**What the task asks**
Look through the records below for the line with "hawleyite (CdS) &" and the line with "Y3Pd2In7 & R-3m", then return those lines and all lines between, exactly.

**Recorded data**
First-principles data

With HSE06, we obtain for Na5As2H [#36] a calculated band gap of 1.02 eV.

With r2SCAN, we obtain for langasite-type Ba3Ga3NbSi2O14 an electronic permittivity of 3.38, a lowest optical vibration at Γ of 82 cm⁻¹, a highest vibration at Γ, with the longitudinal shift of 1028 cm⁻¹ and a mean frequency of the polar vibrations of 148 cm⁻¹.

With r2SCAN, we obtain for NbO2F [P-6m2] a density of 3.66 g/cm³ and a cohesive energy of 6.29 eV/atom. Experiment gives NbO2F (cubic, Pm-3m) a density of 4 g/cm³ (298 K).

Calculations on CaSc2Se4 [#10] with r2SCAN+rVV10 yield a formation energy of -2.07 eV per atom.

--

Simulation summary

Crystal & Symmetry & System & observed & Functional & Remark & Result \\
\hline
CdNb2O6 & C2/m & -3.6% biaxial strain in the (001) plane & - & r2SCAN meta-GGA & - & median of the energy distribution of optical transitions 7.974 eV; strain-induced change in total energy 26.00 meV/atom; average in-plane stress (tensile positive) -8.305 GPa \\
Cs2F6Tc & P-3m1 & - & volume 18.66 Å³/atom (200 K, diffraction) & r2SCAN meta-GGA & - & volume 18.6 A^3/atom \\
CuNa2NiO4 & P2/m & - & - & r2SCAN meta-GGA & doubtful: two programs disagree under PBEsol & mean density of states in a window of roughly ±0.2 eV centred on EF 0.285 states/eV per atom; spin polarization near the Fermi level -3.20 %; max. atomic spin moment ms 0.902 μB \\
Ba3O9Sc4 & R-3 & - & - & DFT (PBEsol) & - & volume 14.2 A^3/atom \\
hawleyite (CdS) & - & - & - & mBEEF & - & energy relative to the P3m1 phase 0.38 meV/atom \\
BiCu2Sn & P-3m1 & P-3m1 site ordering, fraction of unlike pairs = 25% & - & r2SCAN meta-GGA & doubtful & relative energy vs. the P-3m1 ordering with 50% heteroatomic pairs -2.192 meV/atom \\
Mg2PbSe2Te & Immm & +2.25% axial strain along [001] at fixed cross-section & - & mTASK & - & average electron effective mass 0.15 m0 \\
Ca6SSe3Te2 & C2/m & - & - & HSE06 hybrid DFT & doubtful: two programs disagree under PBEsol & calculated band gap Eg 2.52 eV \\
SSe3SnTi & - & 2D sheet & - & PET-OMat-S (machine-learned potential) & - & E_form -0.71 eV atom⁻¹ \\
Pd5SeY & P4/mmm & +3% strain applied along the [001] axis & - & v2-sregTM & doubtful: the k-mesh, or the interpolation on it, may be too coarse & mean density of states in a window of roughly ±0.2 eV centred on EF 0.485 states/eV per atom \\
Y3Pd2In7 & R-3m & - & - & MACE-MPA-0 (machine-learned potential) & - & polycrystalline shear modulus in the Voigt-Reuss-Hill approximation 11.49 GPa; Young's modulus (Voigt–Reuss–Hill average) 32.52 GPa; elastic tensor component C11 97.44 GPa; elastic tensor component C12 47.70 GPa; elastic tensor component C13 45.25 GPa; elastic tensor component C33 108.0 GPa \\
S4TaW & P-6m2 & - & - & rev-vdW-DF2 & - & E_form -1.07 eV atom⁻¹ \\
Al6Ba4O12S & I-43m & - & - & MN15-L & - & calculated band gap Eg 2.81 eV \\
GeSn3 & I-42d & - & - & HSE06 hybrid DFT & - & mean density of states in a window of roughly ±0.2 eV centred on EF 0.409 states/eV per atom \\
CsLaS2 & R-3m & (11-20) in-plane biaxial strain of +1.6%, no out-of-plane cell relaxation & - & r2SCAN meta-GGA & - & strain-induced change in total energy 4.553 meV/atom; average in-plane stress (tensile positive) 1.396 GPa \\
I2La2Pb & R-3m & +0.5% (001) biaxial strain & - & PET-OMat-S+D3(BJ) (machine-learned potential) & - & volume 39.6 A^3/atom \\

**Finished task**
hawleyite (CdS) & - & - & - & mBEEF & - & energy relative to the P3m1 phase 0.38 meV/atom \\
BiCu2Sn & P-3m1 & P-3m1 site ordering, fraction of unlike pairs = 25% & - & r2SCAN meta-GGA & doubtful & relative energy vs. the P-3m1 ordering with 50% heteroatomic pairs -2.192 meV/atom \\
Mg2PbSe2Te & Immm & +2.25% axial strain along [001] at fixed cross-section & - & mTASK & - & average electron effective mass 0.15 m0 \\
Ca6SSe3Te2 & C2/m & - & - & HSE06 hybrid DFT & doubtful: two programs disagree under PBEsol & calculated band gap Eg 2.52 eV \\
SSe3SnTi & - & 2D sheet & - & PET-OMat-S (machine-learned potential) & - & E_form -0.71 eV atom⁻¹ \\
Pd5SeY & P4/mmm & +3% strain applied along the [001] axis & - & v2-sregTM & doubtful: the k-mesh, or the interpolation on it, may be too coarse & mean density of states in a window of roughly ±0.2 eV centred on EF 0.485 states/eV per atom \\
Y3Pd2In7 & R-3m & - & - & MACE-MPA-0 (machine-learned potential) & - & polycrystalline shear modulus in the Voigt-Reuss-Hill approximation 11.49 GPa; Young's modulus (Voigt–Reuss–Hill average) 32.52 GPa; elastic tensor component C11 97.44 GPa; elastic tensor component C12 47.70 GPa; elastic tensor component C13 45.25 GPa; elastic tensor component C33 108.0 GPa \\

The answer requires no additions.